*DESCRIPTION OF THE TASK*: Please list the four possible 2-bit messages named in the text about AES-128 keys below, each with its value.
Start of TEXT
Is it possible that AES-128 will return the same y (encrypted text) for different keys?

I know that each key selects one permutation from the set of (2^128)! possible permutations. We have (2^128) possible keys and it is less than number of possible permutations. But it doesn't mean that there are no two different keys for some pair of text and encrypted text.

Question 2

If we have fixed x,y (both of them have the size of 128 bit) does there exist a key( key size is 128 bit) so that y = AES-128(x, key) ?

Example.
We have 2 bit message and 2 bit key. There are 4 possible messages: msg1 = {0,0}, msg2={0,1}, msg3 = {1,0}, msg4 = {1,1} and there are 4 possible keys. We have 4! = 24 possible permutations of messages.
End of TEXT
Start of DATA
Simulation summary

crystal, symmetry, case, functional, result
HfClF3, P21/c, -, r²SCAN+rVV10, density 4.64 g/cm³; energy above competing phases 130 meV/atom; cohesive energy 5.63 eV/atom
Nb2Co2GeSi, "R3m, #160", -, DFT (r2SCAN), density 7.51 g/cm³; energy above competing phases 33 meV/atom; cohesive energy 5.71 eV/atom
MgSO3·5H2O, "Cm, #8", -, r²SCAN+rVV10, density 1.70 g/cm³; energy above competing phases 44 meV/atom; cohesive energy 3.86 eV/atom
PrRu4Si2, "Cmmm, #65", non-spin-polarized, DFT-PBE, density 7.39 g/cm³; states at Fermi level 1.30 per eV per atom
DFT results

free-standing (001) slab of monoclinic (P21/c) HfO2 with 4 cation layers, with 2 H2O taken up on each face per 26 Å² cell | r²SCAN+rVV10 (remark: not checked against measurements) | change from the bulk in the spacing between cation layers 1 and 2 (counted from the surface, mean of both faces) 1.1 % | change from the bulk in the spacing between cation layers 2 and 3 (counted from the surface, mean of both faces) 0.2 %
free-standing (111) slab of monoclinic (P21/c) Hf0.5Zr0.5O2 with 5 cation layers, Hf and Zr in alternate planes, with 5 H2O taken up on each face per 49 Å² cell | r²SCAN+rVV10 (remark: not checked against measurements; some molecules are loosely bound and turn easily; sensitive to the arrangement of H) | change from the bulk in the spacing between cation layers 1 and 2 (counted from the face with the higher vacuum level) 0.1 % | change from the bulk in the spacing between cation layers 2 and 3 (counted from the face with the higher vacuum level) 0.2 % | change from the bulk in the spacing between cation layers 3 and 4 (counted from the face with the higher vacuum level) 0.2 % | change from the bulk in the spacing between cation layers 4 and 5 (counted from the face with the higher vacuum level) 0.1 %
DFT results

| Compound | Case | Method | Wiberg bond order between the central Si and the leaving O | IAO-derived charge of the silicon center [e] | IAO charge on the leaving O [e] | Si-F WBO (bond being formed) |
|---|---|---|---|---|---|---|
| first transition state in the aqueous cleavage of the Si-O bond of Si(NH2)2(OH)-OSiH3 (a cluster model of silicon oxynitride) by HF with H3O⁺ | 3 further explicit waters, etchant at 1 mol/L, its parts already together, associative path; at this point: Si-F forms and 2 H transfers | ωB97M-V/SMD//B3LYP-D4 | 0.74 | 1.86 | -1.01 | 0.18 |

Computed values

compound & space group & system & functional & remark & isotropic hyperfine constant a(²⁹Si) [MHz] & anisotropic HF interaction constant b for ²⁹Si (defined by A∥ = a + 2b) [MHz] \\
\hline
4H-silicon carbide & - & N_C–P_C pair, 4H polytype, charge +1, spin 1/2, on the hexagonal site of C and the hexagonal site of C, about C1 symmetry, nucleus: Si with 2 C at 1.85 Å, 1 N at 1.88 Å and 1 P at 2.20 Å, with the most spin & r2SCAN on HSE06 geometries & sensitive to the k-mesh; the isotropic part lacks core polarization & -98.9 & -25.0 \\
diamond cubic Si & Fd-3m & B on Si's site next to interstitial C, charge 0, spin 1/2, about C2v symmetry, nucleus: Si with 1 C at 1.87 Å and 3 Si at 2.34 to 2.44 Å, 1.87 Å from the atom with the most spin, mean of 2 alike & r2SCAN on HSE06 geometries & the isotropic part lacks core polarization & 29.0 & 0.63 \\
low quartz (silica) & - & B_Si–Ge_Si pair, charge 0, spin 1/2, about C1 symmetry, nucleus: Si with 4 O at 1.61 to 1.62 Å, 4.35 Å from the atom with the most spin & PBEsol on HSE06 geometries & the isotropic part lacks core polarization & 1.65 & -0.14 \\
zinc-blende SiGe & F-43m & interstitial B, an ordered alloy, charge 0, spin 1/2, about Cs symmetry, nucleus: Si with 1 B at 1.95 Å and 3 Ge at 2.38 to 2.45 Å, 3.31 Å from the atom with the most spin & HSE06 & this charge is never the stable one; the isotropic part lacks core polarization & -71.2 & -2.08 \\
beta-silicon nitride & - & Si_N–V_N pair, charge -1, spin 1/2, on the N site with 3 Si at a mean 1.74 Å and the N site with 3 Si at a mean 1.74 Å, about C1 symmetry, nucleus: Si with 3 N at 1.75 to 1.77 Å, with the most spin & r2SCAN on HSE06 geometries & this charge is never the stable one; the isotropic part lacks core polarization & -751 & -40.9 \\
sinoite (disilicon dinitride oxide) & - & Cu_Si center, charge +1, spin 2, about C1 symmetry, nucleus: Si with 1 O at 1.61 Å and 3 N at 1.71 to 1.74 Å, 3.19 Å from the atom with the most spin & DD-PBE0 on HSE06 geometries & the isotropic part lacks core polarization & 8.44 & 0.10 \\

According to RPBE on r²SCAN geometries, diffusion of interstitial Cu in Ir1 O2 (#136) (remark: not checked against measurements; a structure wasn't relaxed in its final electronic state) has an activation energy for migration in the [001] direction of 0.07 eV, a migration energy for three-dimensional diffusion of 2.42 eV and an E$_{sol}$ of Cu at the highest saddle point (μ_Cu = E$_{bulk}$) of 3.16 eV. According to r²SCAN-D4//ωB97X-D3(BJ), the gas-phase ion-pair formation e⁻ + SiF2(NHMe) → SiF(NHMe)⁺ + F⁻ + e⁻ (remark: not checked against measurements) has a thermochemical onset at 0 K of 10.23 eV. At the scalar-relativistic r²SCAN level, a single gas-phase pair of neutral Cl and As atoms (lowest state found, a positive value means As is the positive end of the dipole) shows a dipole moment μ at an interatomic distance of 1.1 Å of -2.15 D, a dipole moment μ at an interatomic distance of 1.2 Å of -2.23 D, a dipole moment μ at an interatomic distance of 1.3 Å of -2.18 D, a dipole moment μ at an interatomic distance of 1.4 Å of -2.02 D, a dipole moment μ at an interatomic distance of 1.5 Å of -1.76 D and a dipole moment μ at an interatomic distance of 1.6 Å of -1.41 D. According to ωB97X-D3(BJ), gaseous AsOI2⁻ (singlet, anion of: diiodooxoarsenic) has a harmonic frequency 1 of 6 (lowest to highest) of 57 cm-1, a harmonic frequency 2 of 6 (lowest to highest) of 140 cm-1, a harmonic frequency 3 of 6 (lowest to highest) of 164 cm-1, a harmonic frequency 4 of 6 (lowest to highest) of 230 cm-1, a harmonic frequency 5 of 6 (lowest to highest) of 238 cm-1 and a harmonic frequency 6 of 6 (lowest to highest) of 994 cm-1.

DFT results

| Crystal | Symmetry | Method | Remark | Result |
|---|---|---|---|---|
| ordered Cd0.375Hg0.25Zn0.375S | P3m1 | GGA-PBEsol | - | m_h* (harmonic average over directions) 0.272 m_e; Hill-averaged shear modulus G_H 20.61 GPa; E_VRH 55.92 GPa; elastic stiffness c11 89.43 GPa; elastic stiffness c12 50.66 GPa |
| Ba2AuP | Fm-3m | r²SCAN | - | m_h* (harmonic average over directions) 0.266 m_e; Hill-averaged shear modulus G_H 23.45 GPa; E_VRH 59.21 GPa; elastic stiffness c11 85.50 GPa; elastic stiffness c12 19.52 GPa |
| Hf2SnPtS8 | C2/m | GGA-PBEsol | doubtful | m_h* (harmonic average over directions) 0.603 m_e |
| Li2CsSb | Amm2 | LMBJ | doubtful | m_h* (harmonic average over directions) 0.517 m_e |
| TiLiCsF6 | P312 | GGA-PBEsol | - | m_h* (harmonic average over directions) 2.425 m_e; Hill-averaged shear modulus G_H 11.31 GPa; E_VRH 29.52 GPa; elastic stiffness c11 43.66 GPa; elastic stiffness c12 18.37 GPa |
| Ga3AlN2P2 | Cmm2 | MGGAC | doubtful: the gap is so narrow that the bands may be inverted | m_h* (harmonic average over directions) 0.406 m_e |
| BiAlCd2O6 | R3 | AM05 | - | m_h* (harmonic average over directions) 1.920 m_e |
| Cs2ZrCl4Br2 | C2/m | DFT-LDA | doubtful | m_h* (harmonic average over directions) 2.735 m_e |
| Hg2BeTe3 | P3m1 | AK13 | - | m_h* (harmonic average over directions) 0.180 m_e |
| Mg2PI | R3m | GGA-PBEsol | - | m_h* (harmonic average over directions) 0.445 m_e |
| Y3SeS2F3 | R32 | r²SCAN | - | m_h* (harmonic average over directions) 0.614 m_e; maximum zone-centre vibrational frequency of the computational cell 378.2 cm^-1; mixing energy relative to YSeF and YSF in the P-6m2 structure 6.743 meV per atom |
| ordered CsBeP0.5As0.5 | P-6m2 | r²SCAN | - | m_h* (harmonic average over directions) 0.374 m_e |
| LuRb3Br5Cl | P1 | r²SCAN | doubtful | m_h* (harmonic average over directions) 2.555 m_e |
| Ga2SeTe2 | Cc | DFT-LDA | - | m_h* (harmonic average over directions) 0.341 m_e |
| Pb4MgSe5 | R3m | SCAN+rVV10 | - | m_h* (harmonic average over directions) 0.704 m_e |
| Cd3Be3SeTe5 | P3m1 | r²SCAN | - | m_h* (harmonic average over directions) 0.362 m_e |
| ZrHfPbBaO6 | Cm | MS-B86bl | doubtful | m_h* (harmonic average over directions) 1.584 m_e |
| PSeBr | R3m | rev-vdW-DF2 | - | m_h* (harmonic average over directions) 0.552 m_e; Hill-averaged shear modulus G_H 15.53 GPa; E_VRH 39.92 GPa; elastic stiffness c11 86.10 GPa; elastic stiffness c12 30.08 GPa |
| Ag2SrS2 | I4/mmm | MS1 | - | m_h* (harmonic average over directions) 0.636 m_e |
| InAsO4 | C2221 | GGA-PBEsol | doubtful: it relaxed to a cell whose proportions differ from the given one's by over 8% | m_h* (harmonic average over directions) 4.497 m_e; Hill-averaged shear modulus G_H 10.32 GPa; E_VRH 24.79 GPa; maximum zone-centre vibrational frequency of the computational cell 863.8 cm^-1; Hill-averaged Poisson ratio 0.201; polycrystalline longitudinal sound velocity 2.434 km/s |
| WLiRbO4 | I-4 | GGA-PBEsol | doubtful | m_h* (harmonic average over directions) 4.477 m_e |
| HfAl2MgO6 | R3 | r2SCAN+D3(BJ)-ATM | doubtful | m_h* (harmonic average over directions) 1.141 m_e |
| ordered Mo0.5W0.5O3 | Cmm2 | r2SCAN+rVV10 | doubtful | m_h* (harmonic average over directions) 1.659 m_e |
| SnGa2ZnN4 | I-42m | r²SCAN | - | m_h* (harmonic average over directions) 0.283 m_e |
Pt2Rh3Ir2 (C2/m) by r2SCAN -> electronic density of states near the Fermi level (within about 0.2 eV) 1.296 states/eV per atom
Rb2TeCl4Br2 (I4/mmm) by r2SCAN -> enthalpy of formation -1.42 eV per atom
Computed values

crystal, space group, functional, theoretical band gap [eV]
orthorhombic Zr4BN, Cmmm, r2SCAN meta-GGA, 0.00
tetragonal VSb2 (vanadium diantimonide), I4/mcm, GGA-PBEsol, 0.00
End of DATA
*RESULT OF THIS TASK*:
- msg1 = {0,0}
- msg2 = {0,1}
- msg3 = {1,0}
- msg4 = {1,1}